Malaysia's Khazanah to gain US$1bil from investment in China's Alibaba

PETALING JAYA: A little-known investment by Khazanah Nasional Bhd in Alibaba Group in 2012 has paid off.

Khazanah’s investment in the e-commerce giant from China is estimated to be valued at between US$1bil and US$1.2bil (RM3.22bil and RM3.86bil), a between four and five-fold increase of its initial US$250mil investment.

Its investment, although only small in comparison with the size of the technology stock’s valuation estimated at between US$160bil and US$170bil, will provide a handsome windfall should the state investment unit decide to divest upon the listing of Alibaba Group Holding Ltd in the United States.

The listing of Alibaba has created excitement in the market and has been described as the world’s largest initial public offering (IPO) thus far.

A source said Khazanah was among the Asian sovereign funds that had invested in Alibaba less than three years ago, having taken up some preferred shares alongside other international funds.

The US$1bil to US$1.2bil estimated gains are based on the forecast valuation of Alibaba of between US$160bil and US$170bil upon its IPO.

“The investment in Alibaba is one of the biggest pay-offs from Khazanah’s China office. It came to them due to their presence there. If Khazanah did not have an office there, it would not have happened,” said a source.

The value creation from the investment in Alibaba is expected to be included in the Khazanah Annual Review come January 2015.

With the intention to list the group in the United States, Alibaba had, in 2012, made a private offering of US$1.7bil worth of convertible preferred shares to a select group of investors that included sovereign wealth funds, Asian hedge funds, one of the banks that sold the deal and more. Khazanah is said to be one of the takers.

“The offer was also open to some high net-worth individuals from Malaysia who did not take it up. They did not have the appetite,” said a source.

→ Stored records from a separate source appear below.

Computed values

formula & space group & system & method & remark & result \\
\hline
an extra N atom in amorphous Ta36Si14N50 & - & mean over cells, no tunneling & PBEsol + harmonic transition-state theory on rescaled r2SCAN geometries and vibrations & not checked against measurements; the glass itself settled at a site, which makes this unsure; a saddle's energy may be too low, if the glass itself settled; mostly host atoms move at a saddle, so the prefactor is poor; a cell of the glass isn't fully settled; exchange with the host's own atoms wasn't searched, and may be easier; for H in metallic glasses such barriers are mostly above the measured ones; a learned potential made the glass; may be off by several orders of magnitude & log₁₀(D/m² s⁻¹) at 25 °C -51.0; log₁₀(D/m² s⁻¹) at 100 °C -42.1; log₁₀(D/m² s⁻¹) at 400 °C -26.2 \\
VN & P-6m2 & H migration by the interstitial mechanism, no tunneling, in the slowest direction, within the (001) plane & PBEsol + harmonic transition-state theory on rescaled r2SCAN geometries and vibrations & not checked against measurements & log₁₀ D (D in m²/s) at 100 °C -30.6; log₁₀ D (D in m²/s) at 400 °C -19.4; log₁₀ D (D in m²/s) at 800 °C -14.2; Arrhenius activation energy E$_a$ of diffusion at 400 °C 1.86 eV; log10 of the diffusion pre-exponential factor D$_0$ (m²/s) at 400 °C -5.5 \\
cubic IrAl & Pm$\bar{3}$m & P interstitial migration & RPBE + harmonic transition-state theory on rescaled r2SCAN geometries and vibrations & not checked against measurements; the real crystal is probably full of vacancies, unlike this ideal one; the small cell strains the interstitial, raising its energy; the small cell strains the saddle, raising its energy; most of the impurity would be trapped at vacancies, so a measured diffusivity would be lower & log₁₀ D (D in m²/s) at 100 °C -15.0; log₁₀ D (D in m²/s) at 400 °C -11.4; log₁₀ D (D in m²/s) at 800 °C -9.7; Arrhenius activation energy E$_a$ of diffusion at 400 °C 0.60 eV; log10 of the diffusion pre-exponential factor D$_0$ (m²/s) at 400 °C -6.9 \\
tetragonal IrO$_2$ & P4$_2$/mnm & H interstitial migration, tunneling neglected, along the fastest direction [001] & PBEsol + harmonic transition-state theory on rescaled r2SCAN geometries and vibrations & not checked against measurements & log₁₀ D (D in m²/s) at 100 °C -15.2; log₁₀ D (D in m²/s) at 400 °C -11.1; log₁₀ D (D in m²/s) at 800 °C -9.1; Arrhenius activation energy E$_a$ of diffusion at 400 °C 0.70 eV; log10 of the diffusion pre-exponential factor D$_0$ (m²/s) at 400 °C -5.9 \\
hexagonal Ti & P6$_3$/mmc & F interstitial migration, direction of maximum diffusivity, only weakly anisotropic & RPBE + harmonic transition-state theory on rescaled r2SCAN geometries and vibrations & not checked against measurements & log₁₀ D (D in m²/s) at 100 °C -22.6; log₁₀ D (D in m²/s) at 400 °C -15.3; log₁₀ D (D in m²/s) at 800 °C -11.8; Arrhenius activation energy E$_a$ of diffusion at 400 °C 1.24 eV; log10 of the diffusion pre-exponential factor D$_0$ (m²/s) at 400 °C -6.0 \\
cubic Cu & Fm$\bar{3}$m & I interstitial migration, stable configuration: substitutional I on the Cu sublattice plus the ejected Cu atom & PBEsol + harmonic transition-state theory on rescaled r2SCAN geometries and vibrations & not checked against measurements; the small cell strains the interstitial, raising its energy; the small cell strains the saddle, raising its energy; most of the impurity would be trapped at vacancies, so a measured diffusivity would be lower & log₁₀ D (D in m²/s) at 100 °C -21.7; log₁₀ D (D in m²/s) at 400 °C -15.4; log₁₀ D (D in m²/s) at 800 °C -12.4; Arrhenius activation energy E$_a$ of diffusion at 400 °C 1.05 eV; log10 of the diffusion pre-exponential factor D$_0$ (m²/s) at 400 °C -7.5 \\
NiSi & Pnma & B migration by the interstitial mechanism, in the slowest direction, along [010] & r2SCAN + harmonic transition-state theory & not checked against measurements; a lower path may have been missed; most of the impurity would be trapped at vacancies, so a measured diffusivity would be lower & log₁₀ D (D in m²/s) at 100 °C -27.1; log₁₀ D (D in m²/s) at 400 °C -18.0; log₁₀ D (D in m²/s) at 800 °C -13.8; Arrhenius activation energy E$_a$ of diffusion at 400 °C 1.51 eV; log10 of the diffusion pre-exponential factor D$_0$ (m²/s) at 400 °C -6.7 \\
hexagonal Zr & P6$_3$/mmc & O interstitial migration, direction of maximum diffusivity, only weakly anisotropic & r2SCAN+rVV10 + harmonic transition-state theory on rescaled r2SCAN geometries and vibrations & the same calculation in r2SCAN missed its lab check on diffusivities & log₁₀ D (D in m²/s) at 100 °C -34.4; log₁₀ D (D in m²/s) at 400 °C -21.8; log₁₀ D (D in m²/s) at 800 °C -15.9; Arrhenius activation energy E$_a$ of diffusion at 400 °C 2.09 eV; log10 of the diffusion pre-exponential factor D$_0$ (m²/s) at 400 °C -6.1 \\
cubic TiN & Fm$\bar{3}$m & B interstitial migration & RPBE + harmonic transition-state theory on rescaled r2SCAN geometries and vibrations & not checked against measurements; most of the impurity would be trapped at vacancies, so a measured diffusivity would be lower & log₁₀ D (D in m²/s) at 100 °C -21.2; log₁₀ D (D in m²/s) at 400 °C -14.9; log₁₀ D (D in m²/s) at 800 °C -11.9; Arrhenius activation energy E$_a$ of diffusion at 400 °C 1.06 eV; log10 of the diffusion pre-exponential factor D$_0$ (m²/s) at 400 °C -6.9 \\
Ni3Al & Pm-3m & Cl migration by the interstitial mechanism & r2SCAN + harmonic transition-state theory & not checked against measurements; run without spin, though r2SCAN would give the crystal moments; the small cell strains the interstitial, raising its energy; the small cell strains the saddle, raising its energy; most of the impurity would be trapped at vacancies, so a measured diffusivity would be lower & log₁₀ D (D in m²/s) at 100 °C -22.5; log₁₀ D (D in m²/s) at 400 °C -15.5; log₁₀ D (D in m²/s) at 800 °C -12.3; Arrhenius activation energy E$_a$ of diffusion at 400 °C 1.16 eV; log10 of the diffusion pre-exponential factor D$_0$ (m²/s) at 400 °C -6.8 \\
cubic Ta & Im$\bar{3}$m & F interstitial migration & PBEsol + harmonic transition-state theory on rescaled r2SCAN geometries and vibrations & not checked against measurements & log₁₀ D (D in m²/s) at 100 °C -13.0; log₁₀ D (D in m²/s) at 400 °C -10.4; log₁₀ D (D in m²/s) at 800 °C -9.3; Arrhenius activation energy E$_a$ of diffusion at 400 °C 0.43 eV; log10 of the diffusion pre-exponential factor D$_0$ (m²/s) at 400 °C -7.3 \\
cubic Pt & Fm$\bar{3}$m & H interstitial migration, quantum tunnelling not included & RPBE + harmonic transition-state theory on rescaled r2SCAN geometries and vibrations & the same calculation in r2SCAN missed its lab check on activation energies; run without spin, though r2SCAN would give the crystal moments; rough, as the barrier is comparable to kT & log₁₀ D (D in m²/s) at 100 °C -8.1; log₁₀ D (D in m²/s) at 400 °C -7.6; log₁₀ D (D in m²/s) at 800 °C -7.4; Arrhenius activation energy E$_a$ of diffusion at 400 °C 0.07 eV; log10 of the diffusion pre-exponential factor D$_0$ (m²/s) at 400 °C -7.1 \\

It was reported that funds that took up the preferred shares were Hong Kong multi-billion hedge funds Janchor Partners Ltd and Myriad Asset Management Ltd, US mutual fund giant Fidelity Investments’ affiliate, Viking Global Investors, and Singapore Government funds GIC and Temasek Holdings Pte Ltd.

The preferred shares will automatically be converted into common shares at US$18.50 apiece at the IPO, giving the holders around a collective 3.9% stake in Alibaba, valued at over US$6bil. At that point, Alibaba was valued at around US$40bil.

Prior to the offer of the preferred shares, the group had privatised its e-commerce business,, from the Hong Kong stock exchange in May 2012. Two days ago, Alibaba raised its IPO price range for its shares to between US$66 and US$68 per share from the earlier expected price range of US$60 to US$66 per share in response to the demand for its IPO shares.

At the highest of the revised IPO prices, US$68, Alibaba is expected to raise more than US$25bil, becoming the largest technology listing in the United States yet. At that price, the group will be valued at US$168bil.

Alibaba’s IPO on the New York Stock Exchange is targeted for this Friday.

Western media has reported mixed investor views on the IPO, with some wary of the governance issues that could arise in the Chinese stock being listed in the United States, while some are bullish about Alibaba’s growth potential as a technology staple for Chinese consumers and in international markets.